Well, good morning to all. Life has seemed so sparatic lately I find it difficult to be able to sit down and just take the time for me to write. I haven't really written anything lately. Aside from the jumble of worthlessness that I jot down while my kids are napping at work. But shockingly enough nothing all that interesting comes of the Kindercare atmosphere. :)
I can't believe it is almost October. Looking outside I remember how much I love the fall... the changing of the leaves, being able to wear big sweatshirts and jackets and jeans without looking like a complete scrub, football season, the smell of apples and pupkins... and of course HALLOWEEN! :) oh man I love Halloween. Makes me want to be in college again because oddly enough, people in the "real world" don't so much celebrate the holliday. And I don't want to just go out to the bars and drink. I want to wear a costume and get candy. or at least give it out to little ones. Man, when I have kids... they are going to be so freaking lucky around Halloween. Oh, and Eddy will for sure be wearing himself a costume this year weather Joshua wants him to or not. :)
Beth and i have the fall festival at work (of course these days you can't talk about Halloween because some parents are dumb and dont want their kid celebrating it... dumb.) so we call it the fall festival.

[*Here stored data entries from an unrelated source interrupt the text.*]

Computed values

gaseous SnMe3(CF3), name: trimethyl(trifluoromethyl)tin / PBE0-D3(BJ)//ωB97X-D3(BJ) (remark: not checked against measurements; the ion is at best metastable; a dipole-bound anion wouldn't show in this basis) / AEA -0.09 eV
gaseous CHClCCl / ωB97M-V//ωB97X-D3(BJ) (remark: not checked against measurements) / adiabatic EA with the anion optimized to a complex of weakly interacting fragments 2.97 eV
gaseous Fe(C4H6)(CO), name: (butadiene)(carbonyl)iron / PBE0-D3(BJ)//ωB97X-D3(BJ) (remark: not checked against measurements; the double hybrid and the other functionals disagree) / AEA 0.89 eV
gaseous ZrCp2Me, name: bis(cyclopentadienyl)(methyl)zirconium / PBE0-D3(BJ)//ωB97X-D3(BJ) (remark: not checked against measurements; a ground state's spin is unsure) / AEA 0.15 eV / E(neutral) − E(anion) at the anion's equilibrium geometry 0.18 eV
gaseous AlH2Et, name: ethyldihydridoaluminium / r2SCAN-D4//ωB97X-D3(BJ) (remark: not checked against measurements) / AEA 0.40 eV / E(neutral) − E(anion) at the anion's equilibrium geometry 1.03 eV
gaseous AlH2(OH), name: dihydrido(hydroxo)aluminium / B2GP-PLYP-D3(BJ)//ωB97X-D3(BJ) (remark: not checked against measurements; the ion is at best metastable) / AEA -0.02 eV / E(neutral) − E(anion) at the anion's equilibrium geometry 0.74 eV
gaseous WOCl3(OH2), name: aquatrichlorooxotungsten / ωB97M-V//ωB97X-D3(BJ) (remark: not checked against measurements; a ground state's spin is unsure) / AEA 1.98 eV
gaseous AlH2(NEtMe), name: (ethylmethylamido)dihydridoaluminium / B2GP-PLYP-D3(BJ)//ωB97X-D3(BJ) (remark: not checked against measurements; the ion is at best metastable) / AEA -0.13 eV / E(neutral) − E(anion) at the anion's equilibrium geometry 0.53 eV
gaseous SbH2(SiMe3), name: dihydrido(trimethylsilyl)antimony / PBE0-D3(BJ)//ωB97X-D3(BJ) (remark: not checked against measurements; the ion is at best metastable) / AEA -0.42 eV / E(neutral) − E(anion) at the anion's equilibrium geometry 0.94 eV
gaseous SnCpCl2, name: dichloro(cyclopentadienyl)tin / ωB97M-V//ωB97X-D3(BJ) (remark: not checked against measurements) / adiabatic electron affinity EA_ad (anion undergoes rearrangement) 3.76 eV
gaseous SiF3(NMe3), name: trifluoro(trimethylamine)silicon / ωB97M-V//ωB97X-D3(BJ) (remark: not checked against measurements) / adiabatic EA with the anion optimized to a complex of weakly interacting fragments 2.04 eV
gaseous In(C5Me5)Me, name: methyl(pentamethylcyclopentadienyl)indium / r2SCAN-D4//ωB97X-D3(BJ) (remark: not checked against measurements; a structure keeps a stray imaginary mode) / adiabatic electron affinity EA_ad (anion undergoes rearrangement) 1.53 eV / vertical detachment energy (VDE) of the structurally rearranged anion 2.08 eV
gaseous NiO, name: nickel monoxide / ωB97M-V//ωB97X-D3(BJ) (remark: not checked against measurements; a ground state's spin is unsure) / AEA 1.38 eV / E(neutral) − E(anion) at the anion's equilibrium geometry 1.43 eV
gaseous TaI, name: tantalum monoiodide / ωB97M-V//ωB97X-D3(BJ) (remark: not checked against measurements; includes a large, rough spin-orbit shift; a ground state's spin is unsure) / AEA 1.93 eV
gaseous 1-C4F8, name: octafluoro-1-butene / PBE0-D3(BJ)//ωB97X-D3(BJ) (remark: this method's mean absolute error is over its lab check's limit) / AEA 0.41 eV
gaseous SnH3(OMe), name: trihydrido(methoxo)tin / r2SCAN-D4//ωB97X-D3(BJ) (remark: not checked against measurements; the ion is at best metastable) / AEA 0.19 eV / E(neutral) − E(anion) at the anion's equilibrium geometry 1.61 eV
gaseous TaCl3(OSiMe3), name: trichloro(trimethylsiloxo)tantalum / ωB97M-V//ωB97X-D3(BJ) (remark: not checked against measurements; spin-contaminated) / AEA 1.71 eV
gaseous InCl3(CO), name: carbonyltrichloroindium / r2SCAN-D4//ωB97X-D3(BJ) (remark: not checked against measurements; the ion is at best metastable) / AEA 2.31 eV / E(neutral) − E(anion) at the anion's equilibrium geometry 3.23 eV
gaseous AlCpMe2, name: (cyclopentadienyl)dimethylaluminium / B2GP-PLYP-D3(BJ)//ωB97X-D3(BJ) (remark: not checked against measurements; the ion is at best metastable) / adiabatic electron affinity EA_ad (anion undergoes rearrangement) 0.02 eV / vertical detachment energy (VDE) of the structurally rearranged anion 1.05 eV
gaseous ScCl(OEt), name: chloro(ethoxo)scandium / ωB97M-V//ωB97X-D3(BJ) (remark: not checked against measurements) / AEA 1.01 eV
gaseous LuI, name: lutetium monoiodide / PBE0-D3(BJ)//ωB97X-D3(BJ) (remark: not checked against measurements; includes a large, rough spin-orbit shift; more diffuse functions might bind the anion more) / AEA 0.56 eV
gaseous Hf(MeCp)(NMe2)2, name: bis(dimethylamido)(methylcyclopentadienyl)hafnium / PBE0-D3(BJ)//ωB97X-D3(BJ) (remark: not checked against measurements; more diffuse functions might bind the anion more) / AEA 0.03 eV / E(neutral) − E(anion) at the anion's equilibrium geometry 0.10 eV
gaseous SiMe(OtBu), name: (tert-butoxo)(methyl)silicon / ωB97M-V//ωB97X-D3(BJ) (remark: not checked against measurements; the ion is at best metastable) / AEA -0.03 eV
gaseous TaBr, name: tantalum monobromide / CCSD(T)//ωB97X-D3(BJ) (remark: not checked against measurements; a ground state's spin is unsure) / AEA 1.31 eV
gaseous BCl2(NMe2), name: dichloro(dimethylamino)borane / B2GP-PLYP-D3(BJ)//ωB97X-D3(BJ) (remark: not checked against measurements; the ion is at best metastable; a dipole-bound anion wouldn't show in this basis) / AEA -0.67 eV
gaseous ZrCp(OH)3, name: (cyclopentadienyl)trihydroxozirconium / PBE0-D3(BJ)//ωB97X-D3(BJ) (remark: not checked against measurements; the ion is at best metastable) / AEA -0.45 eV / E(neutral) − E(anion) at the anion's equilibrium geometry 0.83 eV
gaseous TaCl4(SMe2), name: tetrachloro(dimethyl sulfide)tantalum / ωB97M-V//ωB97X-D3(BJ) (remark: not checked against measurements) / AEA 1.77 eV
gaseous SeO2Cl2, name: dichlorodioxoselenium / ωB97M-V//ωB97X-D3(BJ) / AEA 3.60 eV
gaseous Al(O2CH), name: (formato)aluminium / B2GP-PLYP-D3(BJ)//ωB97X-D3(BJ) (remark: not checked against measurements; the ion is at best metastable) / adiabatic electron affinity EA_ad (anion undergoes rearrangement) 0.11 eV / vertical detachment energy (VDE) of the structurally rearranged anion 0.47 eV
gaseous VI, name: vanadium monoiodide / CCSD(T)//ωB97X-D3(BJ) (remark: not checked against measurements; a ground state's spin is unsure) / AEA 1.38 eV
gaseous CHF2CF2CHF2, name: 1,1,2,2,3,3-hexafluoropropane / B2GP-PLYP-D3(BJ)//ωB97X-D3(BJ) (remark: not checked against measurements; the ion is at best metastable) / adiabatic EA with the anion optimized to a complex of weakly interacting fragments 0.01 eV
gaseous CH2CHCH2CH2 / ωB97M-V//ωB97X-D3(BJ) (remark: not checked against measurements) / AEA 0.13 eV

But everyone wears costumes and we do things like a haunted house... so... yeah. it's halloween. Beth and I can't decide what to wear. We are going to dress alike we think. I wanted to be a fairy, but I don;t think she loves that idea. We're talking about getting a tattoo together. I need to make sure it's something I really want first. I like my first one, but I feel as though it could be a fools decision to get another one when I am nearing my mid twenties. Of course Beth will be 28 so I can't used that as an excuse so much huh?
It weirds me out how far apart my friends from college and I are now. And we are each living these awesome, but totally seperate lives... Each day existing in a new world having nothing to do with each other, yet eternally bonded together because of the experiences we shared and the friendships we hold dear. I miss them greatly, but as I continue on in life, I feel better about the distance. Of course I would prefer it not be there, but that's life. Ever changing in this eternal cycle... fading... with the wash cycle and the rinse cycle... lol. sorry.....
So I do find myself missing that good ol Midwestern Fall... It's cool here, but to me it's more like a cool summer day. It's still way warmer than the falls I have been used to in the past. But perhaps as the season gets more underway, if you will, things will be cooler.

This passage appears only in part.